The number of boolean function with given Fourier degree

Question

How many boolean functions $\{-1,1\}^n \to \{-1,1\}$ with Fourier degree at most $d$?

By Fourier degree I mean the maximal cardinality of $S$ such that the Fourier coefficient $\hat{f}(S)$ is not zero.

Answer 1

I wrote a Mathematica code snippet to count for cases of small $n$ and $d$.

n = 2;
inputWords = Tuples[{-1, 1}, n];
outputResults = Tuples[{-1, 1}, 2^n];
expr = {Product[1/2 (1 + Subscript[a, i] Subscript[x, i]), {i, n}]}~
   Join~Array[{Subscript[a, #], {-1, 1}} &, n];
allIndicatorFunctions = Flatten[Table @@ expr];
allBooleanFunctions =  Table[Expand[fa . allIndicatorFunctions], {fa, outputResults}];
allBooleanFunctions // TableForm
polynomialDegree[expr_] :=  Max[0, Max[Total@*First /@ CoefficientRules[expr]]];
(polynomialDegree /@ allBooleanFunctions) // Tally

The number of boolean functions $\{ -1, 1\}^{n} \rightarrow \{-1, 1 \}$ whose Fourier degree equals to $d$:

$$ \begin{array}{c|ccccccccccc} n\backslash d & 0 & 1 & 2 & 3 & 4 & 5 & 6 & 7 & 8 \\ \hline 1 & 2 & 2 & - & - & - & - & - & - & - \\ 2 & 2 & 4 & 10 & - & - & - & - & - & - \\ 3 & 2 & 6 & 62 & 186 & - & - & - & - & - \\ 4 & 2 & 8 & 212 & 12648 & 52666 & - & - & - & - \\ \cdots & - & - & - & - & - & - & - & - & - \end{array} $$

The diagonal elements in the array are A037267.

Answer 2

I believe this is unknown in general, though we have the basic relationships $$ \sum_{S} |\hat{f}(S)|^2=2^{2n} $$ and $$ \sum_{S} \hat{f}(S)\hat{f}(S\Delta S')=0,\qquad\forall S \neq \emptyset $$

for the unnormalized coefficients of a valid Fourier transform.
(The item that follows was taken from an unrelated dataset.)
We ran PBE on CoPtSi4 (R-3m) and found that its DOS near EF (about ±0.2 eV) is 0.195 states/eV per atom, its G_Hill is 48.71 GPa, its isotropic Young's modulus in the Voigt–Reuss–Hill (VRH) scheme is 132.8 GPa, its c11 is 233.2 GPa, its c12 is 111.3 GPa and its c13 is 131.3 GPa. When an AuPt(11-20) slab (P-6m2, #187) (9.7 Å thick) is calculated with PBEsol (remark: doubtful), the DOS near EF (about ±0.2 eV) is 0.669 states/eV per atom. When a CNb(0001) slab (P63/mmc, #194) (4.4 Å thick) is calculated with RPBE, the DOS near EF (about ±0.2 eV) is 0.482 states/eV per atom. When the (100) surface of TiW2 (Fmmm) (7.9 Å film) is calculated with r2SCAN+rVV10, the DOS near EF (about ±0.2 eV) is 0.854 states/eV per atom. We ran LDA on a sheet of NbZrS2Te2 (P2/m) (2 layers) (remark: doubtful: the k-mesh, or the interpolation on it, may be too coarse) and found that its DOS near EF (about ±0.2 eV) is 0.592 states/eV per atom. We ran PBEsol on a Co2Cu3(001) slab (Immm, #71) (18.4 Å thick) and found that its DOS near EF (about ±0.2 eV) is 0.998 states/eV per atom, its spin polarisation of the electronic states near the Fermi level is -66.12 % and its largest atomic spin magnetic moment is 1.698 μ_B. We ran LDA on BaSrCuO3 (Imm2) and found that its DOS near EF (about ±0.2 eV) is 0.113 states/eV per atom. We ran PBEsol on a body-centered cubic Nb(111) slab (4.8 Å thick) and found that its DOS near EF (about ±0.2 eV) is 0.911 states/eV per atom. We ran LDA on a thin film exposing the (110) face of AlCo (around 8 angstroms thick, outermost aluminum swapped out for platinum) and found that its DOS near EF (about ±0.2 eV) is 1.270 states/eV per atom, its spin polarisation of the electronic states near the Fermi level is -51.40 % and its largest atomic spin magnetic moment is 1.289 μ_B. When GeSi3Sn2 (P3m1, #156) is calculated with WC, the DOS near EF (about ±0.2 eV) is 0.230 states/eV per atom. When a freestanding sheet of CuO2Sn (P4mm, #99) (1-layer slab) is calculated with PBE+D3(BJ) (remark: doubtful), the DOS near EF (about ±0.2 eV) is 0.259 states/eV per atom. We ran PBEsol on MnP-type GePt (Pnma, #62) and found that its DOS near EF (about ±0.2 eV) is 0.258 states/eV per atom. When a FeNbZn2(110) slab (P4/mmm, #123) (5.8 Å thick) is calculated with PBE, the DOS near EF (about ±0.2 eV) is 0.779 states/eV per atom, the spin polarisation of the electronic states near the Fermi level is -17.98 % and the largest atomic spin magnetic moment is 2.434 μ_B. We ran r2SCAN on a thin film exposing the (100) face of NiTh (around 14 angstroms thick, outermost thorium swapped out for lanthanum) and found that its DOS near EF (about ±0.2 eV) is 1.025 states/eV per atom. When LuN3Sc2 (P-3m1, #164) is calculated with PBEsol, the DOS near EF (about ±0.2 eV) is 0.025 states/eV per atom. We ran PBE on a Rh3W(0001) slab (P63/mmc, #194) (4.4 Å thick) and found that its DOS near EF (about ±0.2 eV) is 1.384 states/eV per atom. When the (001) surface of CrB-type CaSi (Cmcm) (3.9 Å film) is calculated with PBE+rVV10L, the DOS near EF (about ±0.2 eV) is 1.215 states/eV per atom. When a SiTa2(101) slab (I4/mcm, #140) (5.8 Å thick) is calculated with LDA, the DOS near EF (about ±0.2 eV) is 0.845 states/eV per atom. When AgAu2Sn (P-6m2, #187) is calculated with PBE+D3(BJ), the DOS near EF (about ±0.2 eV) is 0.447 states/eV per atom and the mean magnitude of the group velocity on the Fermi surface is 8.559 10⁵ m/s. We ran r2SCAN on the (110) surface of WMoGe2Si2 (C2/m) (9.0 Å film) and found that its DOS near EF (about ±0.2 eV) is 0.454 states/eV per atom. When ordered Zr1.5Ti0.5N (Amm2, #38) is calculated with LDA, the DOS near EF (about ±0.2 eV) is 0.532 states/eV per atom. We ran r2SCAN on a Co3Ni2Si10(001) slab (C2/m, #12) (8.1 Å thick) and found that its DOS near EF (about ±0.2 eV) is 0.525 states/eV per atom. We ran PBE on a CoFe3(010) slab (Cmmm, #65) (8.1 Å thick) and found that its DOS near EF (about ±0.2 eV) is 0.883 states/eV per atom, its spin polarisation of the electronic states near the Fermi level is -50.16 % and its largest atomic spin magnetic moment is 2.742 μ_B. When a C49 Si2Ti(100) slab (8.9 Å thick) is calculated with RPBE, the DOS near EF (about ±0.2 eV) is 0.583 states/eV per atom.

In the second equation (Titsworth formula) we have the symmetric difference of two sets $S,S'$ which looks kind of ugly, it would just be a modulo 2 sum of the characteristic functions of the two sets in the coding theory as opposed to TCS notation for Boolean functions.